In contrast to most Latin American countries, no significant vestiges of civilizations existing prior to the arrival of European settlers were found in the territory of present-day Uruguay. Lithic remains dating back 10,000 years have been found in the north of the country. They belonged to the Catalan and Cuareim cultures, whose members were presumably hunters and gatherers. Other peoples arrived in the region 4,000 years ago. They belonged to two groups, the Charrua and the Tupi-Guarani, classified according to the linguistic family to which they belonged. Neither group evolved past the middle or upper Paleolithic level, which is characterized by an economy based on hunting, fishing, and gathering. Other, lesser indigenous groups in Uruguay included the Yaro, Chana, and Bohane. Presumably, the Chana reached lower Neolithic levels with agriculture and ceramics.

The Guayanas, or Gualacha, were a people who spoke a language entirely peculiar to themselves. They were naked savages, but subsisted, like the Guarani, chiefly on the fruits which they cultivated. They lived, according to Azzara, in the midst of the forests situated to the eastward of the Uruguay, from the river Guairay, towards the north, and likewise in the woods which are to the eastward of the Parana, very considerably above the village Del Corpus. According to Hervas, their former abodes were to the northward of the river Iguazu, which falls through a mountainous region into the Parana.

The tribes who inhabited Uruguay were the fiercest Indians encountered by the conquerors of South America. For two centuries they succeeded in preventing the establishment of settlements in their territory and kept out Spanish intruders at the point of the sword. The Spaniards greatly coveted the north bank of the Plate and made effort after effort to get a foothold there, but these savages managed to maintain themselves for a hundred and fifty years in the very face of Buenos Aires. The river shore itself was the last accessible and fertile region to be subjected to the whites.

A century elapsed after the foundation of Buenos Aires before Colonia was occupied by the Portuguese, and another fifty years went by before Montevideo had been settled and fortified. Uruguay in pre-Spanish times, as well as since, was a meeting-ground for different peoples. One after another the Guarany tribes crowded into this favoured region from the north and west, and the old inhabitants had to fight and conquer, or be thrust into the sea. The bravest, best armed, and best organised tribes survived in the harsh struggle.

Of the Indians inhabiting Uruguay when the Spaniards discovered the Plate, the principal ones were the Charruas. They occupied a zone extending around from the Atlantic, along the Plate, and a short distance up the Uruguay. This strong and valiant people never submitted to the Spaniards, and when at last they were defeated and crowded back from the coast well on in the eighteenth century, they retired to the north and maintained their freedom for many years. They belonged to the great family of Tupi-Guaranies, who occupied most of eastern South America at the white man's advent, but they were more nomadic in their habits and had developed the art of war to greater perfection than the mother tribes of the more tropical parts of South America.

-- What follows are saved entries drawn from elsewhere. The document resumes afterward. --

Simulation summary

* TiMnH in P4/mmm: r2SCAN bulk modulus 118 GPa
* Cu4O3 in I41/amd: r²SCAN+U bulk modulus 137 GPa
* TiMo4Re2Se8 in P-1: r2SCAN bulk modulus 55 GPa
* Ti4Mn5NiGe2 in Amm2: r2SCAN bulk modulus 106 GPa
* Ti7Mn8Ga in Pm-3m: PBEsol bulk modulus 179 GPa
* HfWO4 in P21: r²SCAN+U bulk modulus 238 GPa
* ordered In0.25Ga0.75N in Cm: r2SCAN bulk modulus 180 GPa
* Be2SiON2 in I-4m2: r2SCAN bulk modulus 236 GPa
* SrCeBiAuO6 in P2/m: r2SCAN bulk modulus 103 GPa
* Nb2N3 in Immm: r2SCAN bulk modulus 263 GPa [experiment: Nb2N3 (Pnma): bulk modulus = 300 GPa (compression in a diamond anvil cell)]
* RbCuMnSe2 in I-4m2: r2SCAN bulk modulus 33 GPa
* Ca3Fe4V6O24 in P-1: r²SCAN+U bulk modulus 92 GPa
* Nb2Fe in I4/mmm: r2SCAN bulk modulus 171 GPa
* Ti2Fe3P in P63/mmc: r2SCAN bulk modulus 151 GPa
* Hg2AsBr in I-42d: r²SCAN+rVV10 bulk modulus 35 GPa
* Sc2Fe2CoRu in C2/m: r2SCAN bulk modulus 140 GPa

formula & system & method & remark & result \\
\hline
dried amorphous SiO$_{2}$ with 1.4 × 10¹⁴ free OH/cm² and strained, exposed surface Si & inhibitor layer of aniline (bound by aniline → C6H6N* + H*, opening a bond of the surface), 1.45 nm² cell & ωB97M-V//r²SCAN+rVV10 & r2SCAN+rVV10 missed its lab check on layers' densities and losses; one more molecule would fit; one patch of a glass that a learned potential made; sensitive to the site; the slab has a lower form & differential adsorption reaction energy per molecule, 0.7 → 1.4 molecules/nm² (negative = exothermic) -1.76 eV; differential adsorption reaction energy per molecule, 1.4 → 2.1 molecules/nm² (negative = exothermic) -1.09 eV \\
InGaZnO$_{4}$ in the amorphous state & O atom (bonded to 2 In and 1 Ga; 3.29 Å from the defect) at an O vacancy holding one H (charge +1; as H on metal; the missing O was bonded to 2 In and 1 Zn; nearest metals In at 2.0 Å, In at 2.2 Å, Zn at 2.6 Å, Ga at 3.4 Å and Ga at 3.6 Å) & HSE06 on r²SCAN geometries & such values missed their lab check; a learned potential made the glass; includes a lasting rearrangement of the glass & C_Q (e²qQ/h) of ¹⁷O 3.84 MHz \\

First-principles data

DFT-HSE06 predicts that Ca2BrCl7 (P1) (remark: doubtful: it includes the strain energy of another functional's geometry) has an energy relative to the composition-weighted average of CaCl4 and CaBr4 in their P-1 forms of 20.76 meV/atom.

Calculated properties

monoclinic Al2InGaN4 (aluminum indium gallium nitride) in #8 | PBEsol+D3(BJ) (remark: doubtful: it includes the strain energy of another functional's geometry) | ΔE_mix vs. P3m1 AlGaN2 and P3m1 AlInN2 2.832 meV/atom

In their fights against the Spaniards, they sometimes gathered armies of several hundreds which fought with a rude sort of discipline, forming in column and attacking in mass with clubs after discharging their arrows and stones. Possibly they learned some of their tactics from the white men, but it is certain that before the invasion they had developed a tribal organisation which enabled them to bring far larger bodies into the field than the tribes to the north, and that soon after the arrival of the whites they learned the military uses of the horse. Personal bravery and fortitude were the virtues most admired among the Charruas, and they chose their chiefs from those who had most distinguished themselves in battle. They did not practise cannibalism like their brother Guaranies on the Brazilian coast; they killed defective children at birth; they were moderate in their eating, lived in huts, and in winter covered themselves with the skins of animals. Altogether, they seem to have much resembled the more warlike tribes among the North American Indians and to have made the same effective resistance to the whites as did the Iroquois or Creeks.

Such a fierce and indomitable people terrorised the Creoles, and settlement proceeded on lines of less resistance. The coast of Uruguay was long known as the abode of red demons who showed little mercy to the adventurous white who dared build a cabin on the shore, or ride the plains in chase of cattle.